Note that f(0)=0. If both of the factors $x_1-x_2^2$ and $x_1-\frac12x_2^2$ have the same sign then $f(x)>0$. If the signs differ then $f(x)<0$. Divide the $x_2x_1$-plane into three regions:

(i) if $x_1>x_2^2$ then $x_1>\frac12x_2^2$ and $f(x)>0$. This is the area in the plane above the quadratic $x_1=x_2^2$ (you let $x_1$ be the vertical axis and $x_2$ the horizontal).

(ii) if $x_1<\frac12 x_2^2$ then $x_1<x_2^2$ and $f(x)>0$. This is the area below $x_1=\tfrac12x_2^2$.

(iii) if $x_2^2>x_1>\frac12 x_2^2$ then $f(x)<0$. This is the area above the curve $x_1=\frac12x_2^2$ but below $x_1=x_2^2$.

The curve $x_1=\frac23x_2^2$ lies in (iii).

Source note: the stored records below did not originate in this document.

Relaxed structures: BaWO4

In BaWO4, one W atom in 8 was replaced by Ni, Ga or Ru. All runs used one cell of 48 atoms, in which the atoms and the lattice relaxed.

Ni substituting for W in BaWO4 (I41/a), 1 in 8, spin-polarized, relaxed in HSE06:
{"group": "I-4", "cell": {"a": 7.981, "c": 25.587}, "sites": [["Ba", "4e", 0, 0, 0.25], ["Ba", "4f", 0, 0.5, 0.5036], ["Ba", "8g", 0.2469, 0.7484, 0.1245], ["Ni", "2b", 0, 0, 0.5], ["O", "8g", 0.054, 0.6762, 0.2111], ["O", "8g", 0.0547, 0.1751, 0.9608], ["O", "8g", 0.0554, 0.676, 0.7112], ["O", "8g", 0.068, 0.3077, 0.5902], ["O", "8g", 0.0722, 0.8044, 0.3355], ["O", "8g", 0.0727, 0.8095, 0.8359], ["O", "8g", 0.0803, 0.1819, 0.4738], ["O", "8g", 0.0831, 0.3089, 0.0851], ["W", "2a", 0, 0, 0], ["W", "2c", 0, 0.5, 0.25], ["W", "2d", 0, 0.5, 0.75], ["W", "8g", 0.248, 0.2507, 0.6263]]}

Ni substituting for W in BaWO4 (I41/a), 1 in 8, spin-polarized, relaxed in PBEsol:
{"group": "I-4", "cell": {"a": 7.904, "c": 25.163}, "sites": [["Ba", "4e", 0, 0, 0.2502], ["Ba", "4f", 0, 0.5, 0.5018], ["Ba", "8g", 0.248, 0.2499, 0.3758], ["Ni", "2b", 0, 0, 0.5], ["O", "8g", 0.0515, 0.1794, 0.96], ["O", "8g", 0.0522, 0.6797, 0.2101], ["O", "8g", 0.0523, 0.6798, 0.7102], ["O", "8g", 0.0668, 0.1793, 0.4676], ["O", "8g", 0.0677, 0.8059, 0.8351], ["O", "8g", 0.0682, 0.3067, 0.5877], ["O", "8g", 0.0703, 0.8019, 0.3353], ["O", "8g", 0.0743, 0.3039, 0.0845], ["W", "2a", 0, 0, 0], ["W", "2c", 0, 0.5, 0.25], ["W", "2d", 0, 0.5, 0.75], ["W", "8g", 0.2479, 0.75, 0.8743]]}

Ni substituting for W in BaWO4 (I41/a), 1 in 8, spin-polarized, relaxed in r2SCAN:
{"group": "I-4", "cell": {"a": 7.956, "c": 25.447}, "sites": [["Ba", "4e", 0, 0, 0.2502], ["Ba", "4f", 0, 0.5, 0.502], ["Ba", "8g", 0.2483, 0.2504, 0.3757], ["Ni", "2b", 0, 0, 0.5], ["O", "8g", 0.0529, 0.1772, 0.9604], ["O", "8g", 0.0535, 0.6776, 0.2106], ["O", "8g", 0.0538, 0.6776, 0.7107], ["O", "8g", 0.0701, 0.308, 0.5884], ["O", "8g", 0.0703, 0.8076, 0.8355], ["O", "8g", 0.0711, 0.1769, 0.4687], ["O", "8g", 0.0721, 0.8034, 0.3356], ["O", "8g", 0.0771, 0.3059, 0.0849], ["W", "2a", 0, 0, 0], ["W", "2c", 0, 0.5, 0.25], ["W", "2d", 0, 0.5, 0.75], ["W", "8g", 0.2483, 0.7499, 0.8742]]}

Ni substituting for W in BaWO4 (I41/a), 1 in 8, spin-polarized, relaxed in r2SCAN+rVV10:
{"group": "I-4", "cell": {"a": 7.914, "c": 25.235}, "sites": [["Ba", "4e", 0, 0, 0.2502], ["Ba", "4f", 0, 0.5, 0.5019], ["Ba", "8g", 0.2479, 0.2504, 0.3758], ["Ni", "2b", 0, 0, 0.5], ["O", "8g", 0.0508, 0.1785, 0.96], ["O", "8g", 0.0519, 0.6789, 0.2103], ["O", "8g", 0.0523, 0.6788, 0.7103], ["O", "8g", 0.0684, 0.8064, 0.8352], ["O", "8g", 0.0692, 0.3067, 0.588], ["O", "8g", 0.0713, 0.8017, 0.3352], ["O", "8g", 0.0718, 0.1773, 0.4684], ["O", "8g", 0.0757, 0.3046, 0.0845], ["W", "2a", 0, 0, 0], ["W", "2c", 0, 0.5, 0.25], ["W", "2d", 0, 0.5, 0.75], ["W", "8g", 0.2478, 0.7502, 0.8742]]}

Ni substituting for W in BaWO4 (I41/a), 1 in 8, spin-polarized, relaxed in HISS:
{"group": "I-4", "cell": {"a": 7.977, "c": 25.312}, "sites": [["Ba", "4e", 0, 0, 0.2503], ["Ba", "4f", 0, 0.5, 0.5049], ["Ba", "8g", 0.2446, 0.7493, 0.1242], ["Ni", "2b", 0, 0, 0.5], ["O", "8g", 0.05, 0.175, 0.9603], ["O", "8g", 0.0508, 0.6762, 0.2108], ["O", "8g", 0.0532, 0.6758, 0.7109], ["O", "8g", 0.0663, 0.3059, 0.5915], ["O", "8g", 0.0714, 0.8016, 0.3349], ["O", "8g", 0.0726, 0.8092, 0.8355], ["O", "8g", 0.0869, 0.3086, 0.0844], ["O", "8g", 0.0967, 0.1866, 0.479], ["W", "2a", 0, 0, 0], ["W", "2c", 0, 0.5, 0.25], ["W", "2d", 0, 0.5, 0.75], ["W", "8g", 0.2476, 0.2507, 0.6269]]}

Ga substituting for W in BaWO4 (I41/a), 1 in 8, spin-polarized, relaxed in HSE06:
{"group": "I-4", "cell": {"a": 8.008, "c": 25.55}, "sites": [["Ba", "4e", 0, 0, 0.2499], ["Ba", "4f", 0, 0.5, 0.5022], ["Ba", "8g", 0.2466, 0.7495, 0.1254], ["Ga", "2b", 0, 0, 0.5], ["O", "8g", 0.0527, 0.6763, 0.2112], ["O", "8g", 0.0542, 0.676, 0.7112], ["O", "8g", 0.0562, 0.1749, 0.961], ["O", "8g", 0.0634, 0.1889, 0.4643], ["O", "8g", 0.0703, 0.3021, 0.5881], ["O", "8g", 0.0721, 0.8037, 0.3352], ["O", "8g", 0.0742, 0.8055, 0.836], ["O", "8g", 0.0799, 0.3069, 0.0858], ["W", "2a", 0, 0, 0], ["W", "2c", 0, 0.5, 0.25], ["W", "2d", 0, 0.5, 0.75], ["W", "8g", 0.2481, 0.2489, 0.626]]}

Ga substituting for W in BaWO4 (I41/a), 1 in 8, spin-polarized, relaxed in PBEsol:
{"group": "I-4", "cell": {"a": 7.929, "c": 25.153}, "sites": [["Ba", "4e", 0, 0, 0.2496], ["Ba", "4f", 0, 0.5, 0.5017], ["Ba", "8g", 0.2467, 0.2524, 0.3752], ["Ga", "2b", 0, 0, 0.5], ["O", "8g", 0.0501, 0.6798, 0.2102], ["O", "8g", 0.0519, 0.6796, 0.7103], ["O", "8g", 0.0524, 0.191, 0.4616], ["O", "8g", 0.0546, 0.1783, 0.9601], ["O", "8g", 0.0659, 0.3013, 0.5873], ["O", "8g", 0.0697, 0.8012, 0.3341], ["O", "8g", 0.07, 0.8029, 0.8355], ["O", "8g", 0.0764, 0.3038, 0.0845], ["W", "2a", 0, 0, 0], ["W", "2c", 0, 0.5, 0.25], ["W", "2d", 0, 0.5, 0.75], ["W", "8g", 0.2476, 0.2494, 0.6258]]}

Ga substituting for W in BaWO4 (I41/a), 1 in 8, spin-polarized, relaxed in r2SCAN:
{"group": "I-4", "cell": {"a": 7.986, "c": 25.442}, "sites": [["Ba", "4e", 0, 0, 0.2497], ["Ba", "4f", 0, 0.5, 0.5021], ["Ba", "8g", 0.2467, 0.7483, 0.1252], ["Ga", "2b", 0, 0, 0.5], ["O", "8g", 0.0511, 0.6778, 0.2107], ["O", "8g", 0.0532, 0.6774, 0.7108], ["O", "8g", 0.0555, 0.1762, 0.9606], ["O", "8g", 0.0597, 0.1889, 0.4632], ["O", "8g", 0.0685, 0.3011, 0.5877], ["O", "8g", 0.0711, 0.8024, 0.3347], ["O", "8g", 0.0725, 0.8043, 0.8359], ["O", "8g", 0.0788, 0.306, 0.0852], ["W", "2a", 0, 0, 0], ["W", "2c", 0, 0.5, 0.25], ["W", "2d", 0, 0.5, 0.75], ["W", "8g", 0.2479, 0.2489, 0.6259]]}

Ga substituting for W in BaWO4 (I41/a), 1 in 8, spin-polarized, relaxed in r2SCAN+rVV10:
{"group": "I-4", "cell": {"a": 7.945, "c": 25.222}, "sites": [["Ba", "4e", 0, 0, 0.2497], ["Ba", "4f", 0, 0.5, 0.5021], ["Ba", "8g", 0.2466, 0.7482, 0.1252], ["Ga", "2b", 0, 0, 0.5], ["O", "8g", 0.0493, 0.6791, 0.2103], ["O", "8g", 0.0517, 0.6787, 0.7104], ["O", "8g", 0.0539, 0.1776, 0.9602], ["O", "8g", 0.0572, 0.1896, 0.4625], ["O", "8g", 0.0673, 0.2992, 0.5873], ["O", "8g", 0.0699, 0.8005, 0.3342], ["O", "8g", 0.0712, 0.8027, 0.8356], ["O", "8g", 0.0772, 0.3046, 0.0848], ["W", "2a", 0, 0, 0], ["W", "2c", 0, 0.5, 0.25], ["W", "2d", 0, 0.5, 0.75], ["W", "8g", 0.248, 0.2488, 0.6258]]}

Ga substituting for W in BaWO4 (I41/a), 1 in 8, spin-polarized, relaxed in HISS:
{"group": "I-4", "cell": {"a": 7.985, "c": 25.295}, "sites": [["Ba", "4e", 0, 0, 0.2501], ["Ba", "4f", 0, 0.5, 0.5022], ["Ba", "8g", 0.247, 0.7504, 0.1255], ["Ga", "2b", 0, 0, 0.5], ["O", "8g", 0.0502, 0.6766, 0.211], ["O", "8g", 0.0514, 0.6763, 0.711], ["O", "8g", 0.0534, 0.1753, 0.9608], ["O", "8g", 0.064, 0.1882, 0.4642], ["O", "8g", 0.0714, 0.3001, 0.588], ["O", "8g", 0.0717, 0.801, 0.3351], ["O", "8g", 0.0737, 0.8035, 0.8355], ["O", "8g", 0.0788, 0.3043, 0.0858], ["W", "2a", 0, 0, 0], ["W", "2c", 0, 0.5, 0.25], ["W", "2d", 0, 0.5, 0.75], ["W", "8g", 0.249, 0.2492, 0.6262]]}

Ru substituting for W in BaWO4 (I41/a), 1 in 8, spin-polarized, relaxed in HSE06:
{"group": "I-4", "cell": {"a": 7.985, "c": 25.517}, "sites": [["Ba", "4e", 0, 0, 0.25], ["Ba", "4f", 0, 0.5, 0.5007], ["Ba", "8g", 0.2493, 0.7499, 0.625], ["O", "8g", 0.0532, 0.1751, 0.4617], ["O", "8g", 0.0546, 0.6763, 0.7112], ["O", "8g", 0.0549, 0.6762, 0.2112], ["O", "8g", 0.055, 0.1762, 0.9612], ["O", "8g", 0.0734, 0.3068, 0.5869], ["O", "8g", 0.0737, 0.8044, 0.3362], ["O", "8g", 0.0737, 0.8057, 0.8361], ["O", "8g", 0.074, 0.3046, 0.0859], ["Ru", "2b", 0, 0, 0.5], ["W", "2a", 0, 0, 0], ["W", "2c", 0, 0.5, 0.25], ["W", "2d", 0, 0.5, 0.75], ["W", "8g", 0.2497, 0.7503, 0.8749]]}

Ru substituting for W in BaWO4 (I41/a), 1 in 8, spin-polarized, relaxed in PBEsol:
{"group": "I-4", "cell": {"a": 7.916, "c": 25.16}, "sites": [["Ba", "4e", 0, 0, 0.2501], ["Ba", "4f", 0, 0.5, 0.5007], ["Ba", "8g", 0.2495, 0.7501, 0.625], ["O", "8g", 0.0501, 0.1792, 0.4607], ["O", "8g", 0.0521, 0.6798, 0.7103], ["O", "8g", 0.0522, 0.6798, 0.2103], ["O", "8g", 0.0525, 0.1797, 0.9603], ["O", "8g", 0.0698, 0.3044, 0.5861], ["O", "8g", 0.07, 0.8032, 0.8352], ["O", "8g", 0.0703, 0.8017, 0.3353], ["O", "8g", 0.0706, 0.3021, 0.085], ["Ru", "2b", 0, 0, 0.5], ["W", "2a", 0, 0, 0], ["W", "2c", 0, 0.5, 0.25], ["W", "2d", 0, 0.5, 0.75], ["W", "8g", 0.2496, 0.7503, 0.8749]]}

Ru substituting for W in BaWO4 (I41/a), 1 in 8, spin-polarized, relaxed in r2SCAN:
{"group": "I-4", "cell": {"a": 7.972, "c": 25.415}, "sites": [["Ba", "4e", 0, 0, 0.2501], ["Ba", "4f", 0, 0.5, 0.5007], ["Ba", "8g", 0.2495, 0.75, 0.625], ["O", "8g", 0.0519, 0.1772, 0.4611], ["O", "8g", 0.0534, 0.6776, 0.7107], ["O", "8g", 0.0535, 0.6776, 0.2107], ["O", "8g", 0.0536, 0.1775, 0.9607], ["O", "8g", 0.072, 0.3053, 0.5864], ["O", "8g", 0.0723, 0.8044, 0.8357], ["O", "8g", 0.0724, 0.803, 0.3358], ["O", "8g", 0.0727, 0.3035, 0.0855], ["Ru", "2b", 0, 0, 0.5], ["W", "2a", 0, 0, 0], ["W", "2c", 0, 0.5, 0.25], ["W", "2d", 0, 0.5, 0.75], ["W", "8g", 0.2497, 0.2497, 0.125]]}

Ru substituting for W in BaWO4 (I41/a), 1 in 8, spin-polarized, relaxed in r2SCAN+rVV10:
{"group": "I-4", "cell": {"a": 7.929, "c": 25.199}, "sites": [["Ba", "4e", 0, 0, 0.2501], ["Ba", "4f", 0, 0.5, 0.5006], ["Ba", "8g", 0.2495, 0.7501, 0.625], ["O", "8g", 0.05, 0.1784, 0.4607], ["O", "8g", 0.0517, 0.679, 0.7104], ["O", "8g", 0.0519, 0.679, 0.2104], ["O", "8g", 0.0519, 0.1789, 0.9604], ["O", "8g", 0.0707, 0.3037, 0.586], ["O", "8g", 0.0708, 0.8027, 0.8353], ["O", "8g", 0.0711, 0.8013, 0.3354], ["O", "8g", 0.0713, 0.3018, 0.0851], ["Ru", "2b", 0, 0, 0.5], ["W", "2a", 0, 0, 0], ["W", "2c", 0, 0.5, 0.25], ["W", "2d", 0, 0.5, 0.75], ["W", "8g", 0.2497, 0.7503, 0.875]]}

Ru substituting for W in BaWO4 (I41/a), 1 in 8, spin-polarized, relaxed in HISS:
{"group": "I-4", "cell": {"a": 7.963, "c": 25.235}, "sites": [["Ba", "4e", 0, 0, 0.2501], ["Ba", "4f", 0, 0.5, 0.5006], ["Ba", "8g", 0.2493, 0.7501, 0.625], ["O", "8g", 0.0507, 0.1749, 0.4616], ["O", "8g", 0.052, 0.6766, 0.7109], ["O", "8g", 0.0524, 0.6765, 0.2109], ["O", "8g", 0.0525, 0.1764, 0.9609], ["O", "8g", 0.0732, 0.3045, 0.5866], ["O", "8g", 0.0732, 0.8033, 0.8358], ["O", "8g", 0.0735, 0.8018, 0.336], ["O", "8g", 0.0738, 0.3021, 0.0857], ["Ru", "2b", 0, 0, 0.5], ["W", "2a", 0, 0, 0], ["W", "2c", 0, 0.5, 0.25], ["W", "2d", 0, 0.5, 0.75], ["W", "8g", 0.2495, 0.7503, 0.8749]]}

On it, the objective value is strictly negative, $$(x_1-x_2^2)(x_1-\frac12x_2^2)=-\frac12x_2^2\frac16x_2^2.$$ Hence the origin with objective value 0 cannot be a minimum. Note however that you can only approach the origin from inside (iii) along a curved trajectory. If you consider a series of perturbations of the origin that all lie on a line, as in the case of $\phi(\lambda)$, then all points in some small ball around the origin will lie in region (i) or (ii). Graph the three regions and you will see this clearly.